Update 28 April 2021 see Giles Cuniberti’s critique of the implications of A13 EIR (contract law trumps insolvency law) here.
In C-73/20 Oeltrans Befrachtungsgesellschaft v Frerichs the CJEU held yesterday – no AG Opinion had been requested.
Applicant ZM has been the liquidator in the insolvency of Oeltrans Befrachtungsgesellschaft, established in Germany. Insolvency proceedings had been opened in April 2011. The Oeltrans group includes Tankfracht GmbH, also established in Germany. An inland waterway contract (a charter party) existed between Tankfracht and Frerich, established in the Netherlands, under which Tankfracht owed Frerich EUR 8 259.30. Frerich was to transport goods by vessel for Tankfracht from the Netherlands to Germany. In November 2010, Oeltrans paid Frerich the sum owed by Tankfracht, ‘on the order of Tankfracht’. The application does not give any detail as to the circumstances of that ‘order’.
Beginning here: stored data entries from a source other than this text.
At the GGA-PBE level, tetragonal Zr4CoAs (P4/mcc, no. 124) shows a largest spin moment on one atom of 0.000 μB.
At the PBE+D3(BJ) level, VSnS4 (P3m1) (-2.25% biaxial strain in the (0001) plane) shows a largest spin moment on one atom of 1.075 μB, an energy relative to the unstrained cell of 11.29 meV/atom and a mean in-plane stress, positive in tension of -4.109 GPa.
According to GGA-PBE, Fe12Co10ZnB6 (Fm-3m) has a largest spin moment on one atom of 2.170 μB.
According to rev-vdW-DF2, H12CuPbN2O6 (P-1) has a largest spin moment on one atom of 0.565 μB.
According to r²SCAN, MnFeCo3Ni3 (P-4m2) (-3% biaxial strain in the (001) plane) has a largest spin moment on one atom of 3.553 μB, an energy relative to the unstrained cell of 20.05 meV/atom and a mean in-plane stress, positive in tension of -10.22 GPa.
According to GGA-PBEsol, monoclinic Na4RuIrO6 (C2, no. 5) has a largest spin moment on one atom of 1.499 μB.
At the RPBE level, rhombohedral LaBiFe2O6 (R3, no. 146) (+2% biaxial strain parallel to (0001)) shows a largest spin moment on one atom of 3.748 μB.
At the PBE+U level, Gd2Ni12As4P3 (P-6) shows a largest spin moment on one atom of 6.910 μB.
At the PBE+U level, cubic MgNi3Mn4O12 (Im-3, no. 204) shows a largest spin moment on one atom of 3.030 μB.
At the GGA-PBE level, a 2D slab of VNbSe4 shows a largest spin moment on one atom of 1.712 μB.
At the r²SCAN level, triclinic Fe2Mn3V4O18 (P-1, no. 2) shows a largest spin moment on one atom of 3.960 μB.
At the GGA-PBE level, Cr6Co7Ga16 (Fm-3m) shows a largest spin moment on one atom of 2.580 μB.
According to r²SCAN, tetragonal Ag3NiO3 (P4_2/mnm, no. 136) has a largest spin moment on one atom of 0.000 μB.
At the PBE+U level, hexagonal EuMn6Ga2Sn4 (P6/mmm, no. 191) shows a largest spin moment on one atom of 6.740 μB.
At the PBE+U level, orthorhombic GdAu2Al (Pnma, no. 62) shows a largest spin moment on one atom of 6.940 μB.
According to GGA-PBE, orthorhombic ScMnB3C (Pbam, no. 55) has a largest spin moment on one atom of 0.000 μB.
According to DFT-LDA, TaFeSb (F-43m) (on the lattice of VFeSb) has a largest spin moment on one atom of 0.000 μB.
At the r²SCAN level, monoclinic CdCo2Al2O7 (C2/c, no. 15) shows a largest spin moment on one atom of 2.970 μB.
According to TASK, tetragonal NaMnAs (P4/nmm, no. 129) (+1.2% biaxial strain parallel to (110)) has a largest spin moment on one atom of 4.032 μB. In experiments on unstrained NaMnAs (P4/nmm), the ordered moment is 4.01 μB (for Mn, at 14 K, by neutron diffraction).
At the GGA-PBEsol level, Ru3HgC (Pm-3m) (-2% uniaxial strain along [110]) (remark: doubtful) shows a largest spin moment on one atom of 0.001 μB, an energy relative to the unstrained cell of 5.185 meV/atom and a uniaxial stress, positive in tension of -6.229 GPa.
According to GGA-PBE, cubic Lu2Co21B6 (Fm-3m, no. 225) has a largest spin moment on one atom of 1.660 μB.
At the LAK level, tetragonal TiBrCl (P4/nmm, no. 129) shows a largest spin moment on one atom of 1.742 μB.
According to GGA-PBE, a 2D slab of Cr2I2ClBr3 (in-plane ε_xx = ε_yy = +0.5%) has a largest spin moment on one atom of 2.797 μB, an energy relative to the unstrained cell of 0.105 meV/atom and a mean in-plane stress, positive in tension of 0.191 N/m.
According to GGA-PBE, monoclinic Mn5Cu4As4 (C2/m, no. 12) has a largest spin moment on one atom of 3.310 μB.
At the GGA-PBE level, orthorhombic Ti5MnSn5 (Immm, no. 71) shows a largest spin moment on one atom of 3.210 μB.
At the HSE level, cubic Ba2ZrRuO6 (Fm-3m, no. 225) shows a largest spin moment on one atom of 1.178 μB.
According to DFT-LDA, Li2NiMn3O8 (R-3m) (remark: not the ground state) has a largest spin moment on one atom of 2.568 μB. Experimentally, LiNi0.5Mn1.5O4 (cation-ordered cubic spinel, P4332) has an ordered moment of 2.8 μB (for Mn, 5 K, neutron powder diffraction).
At the PBE+U level, orthorhombic NiVAlO4 (Imma, no. 74) shows a largest spin moment on one atom of 1.870 μB.
At the PBE+U level, monoclinic Cs3MnO3 (P2_1/c, no. 14) shows a largest spin moment on one atom of 3.760 μB.
At the HSEsol level, tetragonal BaFe2HfO6 (P4/mmm, no. 123) (remark: doubtful) shows a largest spin moment on one atom of 3.901 μB.
According to mBJ, grattarolaite (Fe3PO7) (+2.4% biaxial (0001) strain at constant perpendicular cell length) (remark: not the ground state) has a largest spin moment on one atom of 4.178 μB. When unstrained Fe3PO7 (rhombohedral, R3m) is measured, the ordered moment is 4.14 μB (for Fe, neutron powder diffraction).
At the GGA-PBE level, monoclinic Ni2Cu9In9 (P2/m, no. 10) shows a largest spin moment on one atom of 0.000 μB.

The liquidator seeks the repayment of that sum on the basis of the lex concursus, German law, insolvency pauliana. Frerichs contend that on the basis of A16 European Insolvency Regulation (‘EIR’) 2015 (in fact, the A13 almost identical version of the EIR 2000), such as applied ia in C-54/16 Vinyls Italia), Dutch law, the charter party’s lex contractus per the Rome I Regulation, shields it from the German Pauliana.
The core question is whether the impact of that lex contractus extends to payments made by third parties. In technical terms: whether effective contractual performance by third parties, is part of A12(1)b Rome I’s concept of ‘performance’ of the contract being within the scope of the lex contractus.
The CJEU, referring to Lutz and Nike, confirms the restrictive scope of A16 EIR. At 31-32 however it upholds the effet utile of A16, which as ia confirmed in Vinyls Italia, is to protect the legitimate expectations of a party contracting with a counterparty who subsequently enters insolvency proceedings, that the contract will continue to be governed by the lex contractus, not the lex concursus. ‘Performance’ per A12 Rome I is held to include performance by a third party. Many scholarly sources support the same conclusion, and e.g. Plender and Wilderspin, as well as McParland refer in support to the Guiliano-Lagarde report to the Rome Convention. I realise the CJEU does not refer to scholarly sources yet surely it could have referred to the Giuliano-Lagarde report to shore up its conclusions so succinctly formulated.
EU Private International Law, 3rd ed. 2021, para 3.98, paras 5.132 ff.